Sustainable Aviation Fuels?

The chemicals we use today overwhelmingly come from refineries that also make fuels. This interplay, both in terms of economics and of science and engineering, is the foundation of the petrochemical technology that our civilisation relies on today.

This Prosperity Partnership is focussed on new routes to chemicals, both drop-in replacements and new chemical entities offering enhanced functionality over that of the incumbent fossil-derived products, driven by the change of supply chains mandated by Unilever’s Clean Future framework. We must thus be aware of likely developments in fuels manufacture and use as it is that interaction which will determine the rate at which fossil-based incumbent species need to be replaced. The economics of refineries will be dramatically disrupted by the global phase-out of petroleum-fuelled vehicles for transport by 2050 at the latest. While it can be argued that a fossil-derived chemical such as polypropylene that is landfilled at end of use has no carbon footprint, at the very least the shift in economics of refineries not to say the role of both societal opinion and thermodynamic outcomes make the overall consideration of non-fossil carbon use for chemicals pressing.

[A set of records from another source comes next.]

First-principles data

Interstitial H in cubic Sc2O3 [Ia-3] (charge +1, atom: Sc with 6 O at 2.06 to 2.20 Å and 1 H at 2.15 Å, 2.1 Å from the defect) was studied in r2SCAN, where its ground-state Bader charge of Sc equals 2.05 e and its Δq_Bader(Sc) relative to the pristine bulk equals -0.02 e.
Sc on Zn's site at the coherent twin boundary on (111) in ZnTe [F-43m] (a rotation twin, charge +1) was studied in r2SCAN, where its Bader charge on Sc at the site closest to the fault plane equals 1.68 e, its nearest-neighbour distance of Sc at the site closest to the fault plane equals 2.784 Å, its Q_Bader(Sc), far from the fault equals 1.68 e and its Sc nearest-neighbour distance far from the fault plane equals 2.783 Å.
Sc_Zn at the (0001) I2 stacking fault in ZnO (zinc oxide) [P63mc] (charge +1) was studied in r2SCAN, where its Bader charge on Sc at the site closest to the fault plane equals 2.02 e, its nearest-neighbour distance of Sc at the site closest to the fault plane equals 1.988 Å, its Q_Bader(Sc), far from the fault equals 2.03 e and its Sc nearest-neighbour distance far from the fault plane equals 1.988 Å.
Within r2SCAN, Sc on Mo's site at the stacking fault on (110) in MoSi2 [I4/mmm] (with a shift of 1/4[1-11]) is found to have a Bader charge on Sc at the site closest to the fault plane of 1.29 e, a nearest-neighbour distance of Sc at the site closest to the fault plane of 2.577 Å, a Q_Bader(Sc), far from the fault of 1.31 e, a Sc nearest-neighbour distance far from the fault plane of 2.618 Å and a relaxation volume at a bulk-like site far from the fault plane of 6.8 Å3.
Ag-site Sc at the (111) ISF in Ag (silver) [Fm-3m] was studied in r2SCAN (VASP), where its Bader charge on Sc at the site closest to the fault plane equals 1.6 e, its distance from Sc on the site closest to the fault plane to its nearest Ag neighbor equals 2.921 Å, its off-center displacement of Sc at the site closest to the fault plane equals 0.00 Å, its Q_Bader(Sc), far from the fault equals 1.6 e, its shortest nearest-neighbour distance d(Sc–Ag) at a site remote from the fault equals 2.919 Å and its off-center displacement of Sc far from the fault equals 0.00 Å.
one Sc atom on defect-free freestanding single-layer 1T-PtSe2 (where it lands) was studied in r2SCAN+rVV10, where its net Bader charge of Sc equals 1.68 e, its Hirshfeld moment on Sc equals 0.03 μ_B, its total spin moment of the cell equals 1 μ_B, its shortest Sc–Se interatomic distance equals 2.53 Å and its shortest Sc–Pt interatomic distance equals 2.62 Å.
one Sc atom on free-standing graphene with a four-atom hole (one C and its three neighbours) (where it lands) was studied in r2SCAN+rVV10, where its net Bader charge of Sc equals 1.43 e, its Hirshfeld moment on Sc equals 0.90 μ_B, its total spin moment of the cell equals 1 μ_B and its shortest Sc–C interatomic distance equals 2.44 Å.
Sc on Cu's site at the top of the slip by 1/2[1-10] on (110) in Cu [Fm-3m] was studied in r2SCAN, where its Bader charge on Sc at the site closest to the fault plane equals 1.55 e, its nearest-neighbour distance of Sc at the site closest to the fault plane equals 2.459 Å, its Q_Bader(Sc), far from the fault equals 1.51 e, its Sc nearest-neighbour distance far from the fault plane equals 2.604 Å and its relaxation volume at a bulk-like site far from the fault plane equals 9.2 Å3.
Decohesion at a (111) layer of scandium atoms substituting for aluminum in Al (aluminum) [Fm-3m] (3.63 Sc per nm² or 1 per 4 primitive cells of the plane, neutral cell, cut between atomic planes 2.30 Å apart, with Sc on the relaxed surface after cleaving) was studied in r2SCAN, where its Sc Bader charge equals 1.28 e, its d_min(Sc-Al) equals 2.821 Å and its signed perpendicular distance Δz of Sc above the outermost atom of the host equals 0.06 Å.
Within r2SCAN+rVV10, single Sc atom on freestanding pristine monolayer 1H-WS2 (where it lands) is found to have a net Bader charge of Sc of 1.03 e, a Hirshfeld moment on Sc of 1.55 μ_B, a total spin moment of the cell of 3 μ_B, a shortest Sc–S interatomic distance of 2.54 Å and a shortest Sc–W interatomic distance of 3.33 Å.
Within r2SCAN+rVV10, isolated Sc atom on defective free-standing ML 1T-ZrS2 (one V_S, upper S sublayer) (where it lands from above) is found to have a net Bader charge of Sc of 1.21 e, a Hirshfeld moment on Sc of 0.40 μ_B, a total spin moment of the cell of 1 μ_B, a shortest Sc–S interatomic distance of 2.42 Å and a shortest Sc–Zr interatomic distance of 3.19 Å.
Sc_Ta at the (112) CTB in Ta (tantalum) [Im-3m] (after sliding sideways from the ideal structure) was studied in r2SCAN, where its Bader charge on Sc at the site closest to the fault plane equals 1.35 e, its nearest-neighbour distance of Sc at the site closest to the fault plane equals 2.879 Å, its Q_Bader(Sc), far from the fault equals 1.35 e, its Sc nearest-neighbour distance far from the fault plane equals 2.928 Å and its relaxation volume at a bulk-like site far from the fault plane equals 3.6 Å3.
an extra Sc atom in amorphous SiO2 (charge +1, mean over cells) was studied in r2SCAN (remark: a learned potential made the glass), where its QTAIM charge of Sc at the start of migration equals 2.06 e, its total magnetization at the starting point of the migration path equals 0 μ_B, its distance from Sc to its nearest atom at the start of migration equals 1.88 Å and its strain energy of the glass in the initial state of migration equals 8.88 eV.
Within r2SCAN, Sc on Ga's site at the I2 stacking fault on (0001) in GaN [P63mc] (charge 0) is found to have a Bader charge on Sc at the site closest to the fault plane of 1.89 e, a nearest-neighbour distance of Sc at the site closest to the fault plane of 2.054 Å, a Q_Bader(Sc), far from the fault of 1.90 e, a Sc nearest-neighbour distance far from the fault plane of 2.055 Å and a relaxation volume at a bulk-like site far from the fault plane of 5.7 Å3.
Within rev-vdW-DF2, isolated Sc atom on defective free-standing ML 1H-NbS2 (one V_S, upper S sublayer) (where it lands from above) is found to have a net Bader charge of Sc of 1.57 e, a Hirshfeld moment on Sc of 0.00 μ_B, a total spin moment of the cell of 0 μ_B, a shortest Sc–S interatomic distance of 2.33 Å and a shortest Sc–Nb interatomic distance of 3.27 Å.
Within r2SCAN+rVV10, an isolated Sc atom on suspended single-layer h-BN containing a hexavacancy whose 6 edge atoms are each passivated by one H (where it lands) is found to have a net Bader charge of Sc of 0.81 e, a Hirshfeld moment on Sc of 0.97 μ_B, a total spin moment of the cell of 1 μ_B, a shortest Sc–H interatomic distance of 2.06 Å, a shortest Sc–N interatomic distance of 2.29 Å and a shortest Sc–B interatomic distance of 2.38 Å.
Within r2SCAN, Sc_B at the (111) CTB in BN (boron nitride) [F-43m] (a rotation twin, charge 0) is found to have a Bader charge on Sc at the site closest to the fault plane of 1.78 e, a nearest-neighbour distance of Sc at the site closest to the fault plane of 1.876 Å, a Q_Bader(Sc), far from the fault of 1.78 e, a Sc nearest-neighbour distance far from the fault plane of 1.879 Å and a relaxation volume at a bulk-like site far from the fault plane of 13.6 Å3.
Scandium on an aluminum site at an antiphase domain boundary lying on (110) in RuAl (ruthenium aluminide) [Pm-3m] (with a shift of 1/2[1-11], after sliding sideways from the ideal structure) was studied in r2SCAN, where its Bader charge on Sc at the site closest to the fault plane equals 1.47 e, its nearest-neighbour distance of Sc at the site closest to the fault plane equals 2.608 Å, its Q_Bader(Sc), far from the fault equals 1.51 e, its Sc nearest-neighbour distance far from the fault plane equals 2.653 Å and its relaxation volume at a bulk-like site far from the fault plane equals 6.2 Å3.
Decohesion at a (0001) layer of scandium atoms substituting for cobalt in Co (cobalt) [P63/mmc] (4.78 Sc per nm² or 1 per 4 primitive cells of the plane, neutral cell, cut between atomic planes 1.98 Å apart, with Sc on the relaxed surface after cleaving) was studied in PBEsol, where its Sc Bader charge equals 1.30 e, its d_min(Sc-Co) equals 2.585 Å, its signed perpendicular distance Δz of Sc above the outermost atom of the host equals 0.80 Å and its atomic magnetic moment of scandium equals 0.24 μ_B.
Within r2SCAN (VASP), Ga-site Sc at the (111) ISF in GaAs (gallium arsenide) [F-43m] (charge 0) is found to have a Bader charge on Sc at the site closest to the fault plane of 1.6 e, a distance from Sc on the site closest to the fault plane to its nearest As neighbor of 2.598 Å, an off-center displacement of Sc at the site closest to the fault plane of 0.04 Å, a Q_Bader(Sc), far from the fault of 1.6 e, a shortest nearest-neighbour distance d(Sc–As) at a site remote from the fault of 2.593 Å and an off-center displacement of Sc far from the fault of 0.01 Å.
Sc/1H-TaS2 free-standing monolayer with one S2 double vacancy, both S atoms of a column removed (one Sc atom) (where it lands) was studied in rev-vdW-DF2, where its net Bader charge of Sc equals 1.37 e, its Hirshfeld moment on Sc equals 0.02 μ_B, its total spin moment of the cell equals 0.61 μ_B, its shortest Sc–S interatomic distance equals 2.41 Å and its shortest Sc–Ta interatomic distance equals 2.89 Å.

The sector of the fuels industry most visible in this discussion in society today is aviation. Everyone in society knows that flying with hydrocarbon fuels is a powerful contribution to global warming, with attention drawn by recent rulings on greenwashing in advertising to the reality of this. The energy density of kerosene is such that electrification is simply not an option, so what to replace it with? This is an example of the difficult challenges ahead – fossil products can be high-performing and thus hard to replace. Without the science in place to properly assess the alternatives, misunderstanding over the readiness and scope of current technologies can proliferate.

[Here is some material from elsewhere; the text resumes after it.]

Simulation summary

According to r2SCAN+rVV10, Rb2HfSe3 (space group C2/c) has a calculated bandgap of 1.9 eV. According to hybrid DFT (HSE06), CaSiF6 (space group Fm-3m) has a calculated bandgap of 9.7 eV. According to hybrid DFT (HSE06), BiBr2Cl (space group C2/m) has a calculated bandgap of 3.6 eV. According to hybrid DFT (HSE06), MgGa2Te4 (space group P-42m) has a calculated bandgap of 1.5 eV. According to hybrid DFT (HSE06), rocksalt germanium selenide (space group Fm-3m) has a calculated bandgap of 0.1 eV. Measurements on GeSe (Pnma) find a band gap of 1.08 eV (indirect). At the HSE06+D3 level, In3SeCl7 (space group P3m1) shows a calculated bandgap of 3.7 eV. At the DFT-PBEsol level, tantalum monohydride (TaH) (space group P4/nmm) shows a calculated bandgap of 0.0 eV. At the HSE06 with spin-orbit coupling level, thallium tantalum selenide (Tl3TaSe4) (space group I-43m) shows a calculated bandgap of 2.4 eV.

With this in mind, the Royal Society recently produced a report that sets out the science behind sustainable aviation fuels (SAF), without making recommendations for policy action, as part of its Low Carbon Energy Programme (  PP investigator Matt Rosseinsky contributed to the writing of the report. Its conclusions are stark – there is currently no viable alternative to kerosene that is deployable and sustainable. For example, considerations of land and water use and the competition with food make crop growth for fuels uncompetitive, certainly in the UK – in this context, the scale of the demand and the definition of waste need to be carefully considered in any proposals for alternative fuels. This outcome emphasises the need for research in physical science and engineering to minimise the climate impact of aviation. As the chemicals and fuels supply chains are so entwined today, the same net-zero driven disruption motivates the research into sustainable chemicals production that this project tackles.